I may have lost my Saturday to a crappy case of chronic tardiness, but after some reading, and close consideration I learned that there are many effective ways you can deal with it, as a habitually late person or even as the person, in waiting.
For the chronically tardy:
- Come to the realization: Life is unpredictable, last minute things crop up and it’s all okay. But the best thing to do in such situations is realize and accept you’re going to be late.
- Inform your friend the minute you realize you’re going to be late: The minute you realize you’re going to be late, the next best step is to make sure to convey it to your friend immediately. Don’t wait for your him/her to reach out, be the responsible person and call your friend in the morning itself. This way, not only will you avoid the constant nagging, but by enabling her to plan her day effectively, you can buy yourself some more time as well.
- Communication is key: Develop an effective channel of communication. Be honest about your status, if you still have house work left; if you’re 30 minutes away rather than the 10 minutes you’ve promised him/her, be clear about your status. Let your friends know they can still trust you.
- Be responsive: The easiest and yet the least exercised; a lack of response only fosters anxiety for the waiting person in question. If your friend is left waiting and she’s texting you, be quick to respond to her texts; take her calls. Don’t put her on the back-burner.
- Keep your time: Now that you’ve bought yourself the extra time, use it effectively. Whether it is to boil potatoes, send out that urgent mail – or even do your eyebrows – finish your task at hand without distractions.
- Be apologetic: Because it never hurts to just say sorry… and assure your friend, you do value his/her time.
For those who are always left waiting:
- Identify the personality type: According to a study conducted by San Diego State University psychologist, Jeff Conte, there are 2 types of personalities when it comes to processing time. For the timely Type A personality one minute consists of 58 seconds, where as for the laid back Type B personality, one minute consists of 77 seconds. 19 seconds seem inconsequential at the start, but it is when they add up, that you find yourself waiting for hours at an end. Identify your friend’s personality type and plan your meet timings accordingly.

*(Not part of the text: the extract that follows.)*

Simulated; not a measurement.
{"formula": "Ba6AuP", "space_group": "P-31c", "property": "electric field gradients and quadrupole couplings", "method": {"name": "r²SCAN", "program": "dft", "known_error": "In our tests on 74 crystals, none a known magnet or with a U, 83 quadrupole couplings lay typically 10% from the measured ones, but small ones can be far off, and in four salts with nearly degenerate d orbitals Fe's Mössbauer splittings were mostly 1.6 to 3 times too large."}, "notes": ["The gradients are for atoms at rest. Vzz is the tensor's principal value of largest size. A coupling is the size of eQVzz/h, for the isotope's tabulated quadrupole moment Q (Stone, IAEA, INDC(NDS)-0833, 2021). The gradients are calculated with harder PAW data than usual, which can change the gradients at elements other than Au by about a tenth.", "Spin–orbit coupling is left out, which can move the gradients at and beside Au. In our tests it moved some heavy elements' by next to nothing, and Bi's in Bi₂Se₃ by over half.", "The remaining notes are on the crystal's structure and ground state.", "r²SCAN can give a metal moments that are too large, or that the real one lacks, and can choose the wrong order."], "caution": "Some of these results are doubtful; see the notes after them.", "structure": {"cell": {"a": 8.005, "c": 15.366}, "sites": [["Ba", "12i", 0.0046, 0.3229, 0.1237], ["Au", "2c", "1/3", "2/3", 0.25], ["P", "2b", 0, 0, 0]], "relaxed_in": "r²SCAN", "starting_structure": "a calculated one from the Alexandria database"}, "values": {"sites": {"Ba": {"Vzz_1e21_V_per_m2": -14.8, "asymmetry": 0.15, "isotope": "137Ba", "quadrupole_coupling_size_MHz": 84.4, "highest_NQR_line_MHz": 42.4}, "P": {"Vzz_1e21_V_per_m2": -0.3, "asymmetry": 0.0}}}, "ground_state": {"method": "r²SCAN", "program": "dft", "energy_above_hull_meV_per_atom": 34, "magnetic_order": "ferromagnetic", "kind_of_order_is_decided_in_this_method": false}, "notes_on_the_results": {"notes": ["The run for the nuclei lost most of the crystal's weak moments, so its values aren't those of the magnetic state.", "By Löwdin's projections, Au's d orbitals hold 9.69 electrons, and dxy + dx²−y² − (dxz + dyz)/2 − dz² is 0.00, with z along the axis of Vzz. These counts move charge from anions to cations, so they compare only between sites with like neighbours, and to about 0.03 electron. A positive imbalance makes Vzz more positive, but uneven p orbitals, which aren't counted, often outweigh it.", "At Ba and P, a coarser mesh of k-points may change the gradient by up to a quarter, or by 0.04 × 10²¹ V/m² where it is small.", "The remaining notes are on the crystal's structure and ground state.", "The magnetic order is undecided, since no order with opposed spins was tried."]}, "run_times": {"this_property": ["r²SCAN single point with electric field gradients, 2 runs (16 atoms, spin-polarised, 800 eV cutoff): 4.5 min (144 k-points) and 9.3 min (320 k-points) on 16 vCPUs (AMD EPYC).", "r²SCAN single point (16 atoms, 144 k-points, spin-polarised): 9.0 min on 16 vCPUs (AMD EPYC).", "Together these used 6.1 vCPU-hours."]}}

- Reach late: Obviously, need I explain more?
- Carry a distraction: That chapter you wanted to finish; that TED Talk you wanted to watch; Ariana Grande’s ‘Thank you, Next’ music video or a story you’re desperately trying to pen – from a novel to a notepad, to powerful earphones and a high speed internet connection, carry whatever it takes to distract your mind and keep you from constantly looking at the café door.
- Set a time limit (then bolt): Like the old proverb goes ‘lost time is never found again’, set yourself a time limit and if your friend doesn’t show up within it, take charge and gracefully leave. OR as my case went: cancel it altogether.
- Make a back-up plan: I’ll admit, cancelling a plan can be demoralizing, especially since you had different expectations of how you’d spend your day. But dealing with repetitive tardiness can be demeaning too, so if you do take a stand and cancel your lunch, make sure to have a back-up plan. It can be anything, from a day spent in the library or with another group of friends or a dinner with your family, do whatever to keep your morale up.
- Forgive easily: Because at the end of the day when friendship comes into play, you know it trumps everything else.